Park T. ADIKES, Appellant, v. NORTH FORK BANCORPORATION, INC., Respondent.

Decided: March 24, 2003

SONDRA MILLER, J.P., GLORIA GOLDSTEIN, THOMAS A. ADAMS and REINALDO E. RIVERA, JJ. Hartman & Craven, LLP, New York, N.Y. (Victor M. Metsch and Glenn H. Spiegel of counsel), for appellant.

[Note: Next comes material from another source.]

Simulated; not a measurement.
{"formula": "V3CP", "space_group": "Cmcm", "property": "phonon spectrum", "method": {"name": "harmonic phonons by finite displacements in r²SCAN", "program": "The DFT code for the forces and phonopy 4.13 for the interpolation, with our own scripts for the force constants and sums", "known_error": "In our tests on crystals that r²SCAN makes metals without moments, the entropy at 298 K was typically 2% from the measured one and at worst 13% too low (13 crystals), the highest optical frequency at Γ, without any longitudinal shift, typically 4% and at worst 14% (14), and the zone's boundary wasn't tested."}, "notes": ["The force constants are from frozen waves at 14 distinct wavevectors, on a superlattice that is at least 12 Å across.", "The electrons are smeared by 0.15 eV, which weakens any anomaly that comes from the Fermi surface.", "The sums over the modes are given whether or not the crystal survives to each temperature, and leave out anharmonicity, thermal expansion and the electrons' part.", "The k-points can move a metal's low modes far: in our tests a denser mesh raised one by half in one metal, and made a large imaginary one real in another.", "An instability that the Fermi surface causes between the calculated wavevectors could be missed, as could a weak one to a uniform strain.", "The Debye temperature is that of a Debye spectrum with the same mean frequency, and can lie far from the usual one, which rests on the sound waves.", "The dispersion's lines are in the reciprocal axes of the conventional cell, and run from Γ up to the wave that doubles the primitive cell. A point with * is interpolated, which is least sure for the lowest branches, and can make a real mode imaginary.", "Wavevectors q are in the reciprocal axes of the conventional cell. After ≡ comes the shortest equivalent one."], "structure": {"cell": {"a": 3.108, "b": 9.623, "c": 7.479}, "sites": [["V", "4c", 0, 0.0641, 0.25], ["V", "8f", 0, 0.3648, 0.0551], ["C", "4a", 0, 0, 0], ["P", "4c", 0, 0.746, 0.25]], "relaxed_in": "r²SCAN", "starting_structure": "a calculated one from the Materials Project"}, "values": {"has_imaginary_modes": false, "highest_frequency_cm-1": 752, "optical_frequencies_at_gamma_cm-1": [170, 181, 182, 206, 209, 216, 225, 236, 239, 239, 246, 253, 254, 316, 346, 368, 376, 379, 394, 403, 407, 576, 590, 618, 637, 734, 749], "frequencies_at_zone_boundary_cm-1": {"q = (1, 0, 1/2) ≡ (0, 1, 1/2)": [73, 73, 162, 162, 182, 182, 192, 192, 231, 231, 241, 241, 246, 246, 261, 261, 311, 311, 366, 366, 396, 396, 411, 411, 580, 580, 612, 612, 738, 738], "q = (1, 0, 0) ≡ (0, 1, 0)": [93, 132, 137, 152, 162, 167, 198, 217, 219, 223, 229, 233, 237, 256, 259, 261, 297, 356, 357, 370, 391, 396, 406, 417, 576, 585, 608, 610, 730, 745], "q = (0, 0, 1/2)": [99, 99, 116, 116, 168, 168, 187, 187, 227, 227, 238, 238, 254, 254, 263, 263, 330, 330, 374, 374, 384, 384, 401, 401, 585, 585, 630, 630, 740, 740], "q = (1/2, 1/2, 0)": [126, 184, 186, 200, 205, 207, 212, 216, 216, 229, 245, 246, 255, 266, 277, 291, 313, 336, 341, 368, 375, 386, 462, 465, 586, 587, 606, 608, 713, 752], "q = (1/2, 1/2, 1/2)": [158, 158, 181, 181, 202, 202, 225, 225, 233, 233, 245, 245, 254, 254, 299, 299, 323, 323, 349, 349, 376, 376, 465, 465, 587, 587, 602, 602, 729, 729]}, "dispersion_cm-1": {"(ζ, 0, 0)": {"ζ = 0": [0, 0, 0, 170, 181, 182, 206, 209, 216, 225, 236, 239, 239, 246, 253, 253, 316, 346, 368, 376, 379, 394, 403, 407, 576, 590, 618, 637, 734, 749], "ζ = 1/2": [132, 179, 184, 198, 206, 209, 209, 217, 220, 232, 241, 242, 258, 272, 277, 292, 313, 334, 347, 366, 377, 384, 462, 465, 586, 590, 603, 604, 713, 751], "ζ = 1": [93, 132, 137, 152, 162, 167, 198, 217, 219, 223, 229, 233, 237, 256, 259, 261, 297, 356, 357, 370, 391, 396, 406, 417, 576, 585, 608, 610, 730, 745]}, "(0, ζ, 0)": {"ζ = 0": [0, 0, 0, 170, 181, 182, 206, 209, 216, 225, 236, 239, 239, 246, 253, 253, 316, 346, 368, 376, 379, 394, 403, 407, 576, 590, 618, 637, 734, 749], "ζ = 1/2": [76, 90, 107, 147, 179, 180, 197, 205, 211, 215, 237, 238, 242, 248, 253, 267, 313, 346, 371, 375, 390, 390, 400, 413, 574, 590, 614, 625, 732, 747], "ζ = 1": [93, 132, 137, 152, 162, 167, 198, 217, 219, 223, 229, 233, 237, 256, 259, 261, 297, 356, 357, 370, 391, 396, 406, 417, 576, 585, 608, 610, 730, 745]}, "(0, 0, ζ)": {"ζ = 0": [0, 0, 0, 170, 181, 182, 206, 209, 216, 225, 236, 239, 239, 246, 253, 253, 316, 346, 368, 376, 379, 394, 403, 407, 576, 590, 618, 637, 734, 749], "ζ = 1/4*": [52, 59, 94, 142, 167, 183, 191, 211, 221, 230, 238, 238, 241, 247, 256, 264, 322, 340, 370, 375, 380, 396, 396, 406, 579, 589, 623, 635, 736, 747], "ζ = 1/2": [99, 99, 116, 116, 168, 168, 187, 187, 227, 227, 238, 238, 254, 254, 263, 263, 330, 330, 374, 374, 384, 384, 401, 401, 585, 585, 630, 630, 740, 740]}}, "density_of_states": {"bin_width_cm-1": 40, "percent_of_modes": [0, 1, 3, 5, 11, 18, 13, 6, 6, 11, 3, 3, 0, 0, 6, 7, 0, 1, 6]}, "mean_frequency_cm-1": 341, "mean_frequency_by_element_cm-1": {"V": 249, "C": 613, "P": 347}, "debye_temperature_of_the_mean_frequency_K": 655, "widest_gap_cm-1": 109, "branch_groups": [{"branches": 24, "range_cm-1": [0, 465], "kinetic_energy_percent": {"V": 73, "P": 25}}, {"branches": 4, "range_cm-1": [574, 637], "kinetic_energy_percent": {"C": 93}}, {"branches": 2, "range_cm-1": [712, 752], "kinetic_energy_percent": {"C": 90}}], "zero_point_energy_meV_per_atom": 63.5, "vibrational_free_energy_meV_per_atom": {"50 K": 63, "100 K": 62, "200 K": 55, "298 K": 39, "600 K": -45, "1000 K": -213}, "vibrational_entropy_J_per_K_mol_atoms": {"50 K": 0.5, "100 K": 3.5, "200 K": 11.6, "298 K": 18.7, "600 K": 33.9, "1000 K": 46.2}, "isochoric_heat_capacity_J_per_K_mol_atoms": {"50 K": 1.7, "100 K": 7.6, "200 K": 15.8, "298 K": 19.6, "600 K": 23.3, "1000 K": 24.3}, "isochoric_specific_heat_at_298_K_J_per_g_K": 0.501, "mean_on_site_force_constant_N_per_m": {"V": 214, "C": 277, "P": 237}, "rms_displacement_along_one_axis_at_298_K_Å": {"V": 0.062, "C": 0.062, "P": 0.062}, "rms_displacement_along_one_axis_at_0_K_Å": {"V": 0.039, "C": 0.051, "P": 0.043}, "rms_displacement_by_axis_at_298_K_Å": {"V": {"a": 0.059, "b": 0.067, "c": 0.058}, "C": {"a": 0.062, "b": 0.062, "c": 0.062}, "P": {"a": 0.054, "b": 0.068, "c": 0.061}}}, "ground_state": {"method": "r²SCAN", "program": "dft", "energy_above_hull_meV_per_atom": 11, "magnetic_order": "none"}, "notes_on_the_results": {"notes": ["The zone's boundary is listed only where a wave doubles the cell. The softest mode there has 81% of its kinetic energy on V and 16% on P. V moves furthest."]}, "run_times": {"this_property": ["r²SCAN single point, 100 runs: from 10 s (10 atoms, 1,024 k-points) to 6.5 min (40 atoms, 256 k-points) on 16 vCPUs, summing to 3.9 h.", "phonopy, phonon spectrum and thermal properties from given force constants (10 atoms): 3 s on 4 vCPUs (AMD EPYC).", "phonopy, phonon density of states from given force constants (10 atoms): 2 s on 4 vCPUs (AMD EPYC).", "phonopy, phonon dispersion from given force constants (10 atoms): 1 s on 4 vCPUs (AMD EPYC).", "Together these used 62 vCPU-hours."]}}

Wickham, Wickham & Bressler, P.C., Melville, N.Y. (Eric J. Bressler of counsel), for respondent.

In an action, inter alia, to recover damages for fraud and breach of contract, the plaintiff appeals from an order of the Supreme Court, Nassau County (Austin, J.), entered June 5, 2002, which granted the defendant's motion for summary judgment dismissing the complaint and denied that branch of his cross motion which was for summary judgment on his first and second causes of action.

ORDERED that the order is affirmed, with costs.

On or about March 1, 2000, the plaintiff was appointed to the board of directors of the defendant, North Fork Bancorporation, Inc. (hereinafter NFB), and its subsidiary, the North Fork Bank (hereinafter NFB Bank).   The appointment was made as part of a merger agreement between JSB Financial Inc. (hereinafter JSB), of which the plaintiff was the Chairman, Chief Executive Officer, and a major stockholder, and the defendant NFB. Approximately one year after the merger, the plaintiff was removed from the board of directors of NFB and NFB Bank due to their respective mandatory retirement policies.   The plaintiff protested his removal and contended that the merger agreement required the defendant to retain him on the board of directors for at least three years.   The plaintiff also claimed that he was defrauded by the defendant because he was never made aware of its mandatory retirement policy.

 Contrary to the plaintiff's contention, the Supreme Court properly granted the defendant's motion for summary judgment dismissing his first, second, and fourth causes of action.   Based on the clear and unambiguous language of the merger agreement and plan of merger, there is no merit to the plaintiff's contention that he was entitled to serve on the board of directors beyond the mandatory retirement age.   In opposition to the defendant's prima facie showing, the plaintiff failed to demonstrate the existence of any genuine issues of fact.

 The Supreme Court, moreover, properly awarded the defendant summary judgment dismissing the plaintiff's third cause of action, which sought to recover damages for fraud.   In order to sustain a cause of action alleging fraud, the plaintiff was required to establish a misrepresentation or a material omission of fact which was false and known to be false by the defendant, made for the purpose of inducing the plaintiff to rely upon it, justifiable reliance by the plaintiff on the misrepresentation or material omission, and injury (see Lama Holding Co. v. Smith Barney, Inc., 88 N.Y.2d 413, 646 N.Y.S.2d 76, 668 N.E.2d 1370;  Bank of N.Y. v. Realty Group Consultants, 186 A.D.2d 618, 588 N.Y.S.2d 602;  Pappas v. Harrow Stores, 140 A.D.2d 501, 528 N.Y.S.2d 404).   The plaintiff failed to demonstrate the existence of any genuine issues of fact.   The record as a whole fails to demonstrate that the defendant knowingly made a false representation to the plaintiff with the intent to deceive him.   To the contrary, the evidence clearly establishes that the defendant's mandatory retirement policy was disclosed to the plaintiff before the execution of the merger agreement.   Had the plaintiff exercised reasonable diligence by reviewing the defendant's bylaws prior to the merger of JSB and NFB, he would have discovered the mandatory retirement provision he now claims was intentionally concealed from him (see Stuart Silver Assocs. v. Baco Dev. Corp., 245 A.D.2d 96, 665 N.Y.S.2d 415;  Pinney v. Beckwith, 202 A.D.2d 767, 608 N.Y.S.2d 738;  Marine Midland Bank v. Palm Beach Moorings, 61 A.D.2d 927, 403 N.Y.S.2d 15).

The plaintiff's remaining contentions are without merit.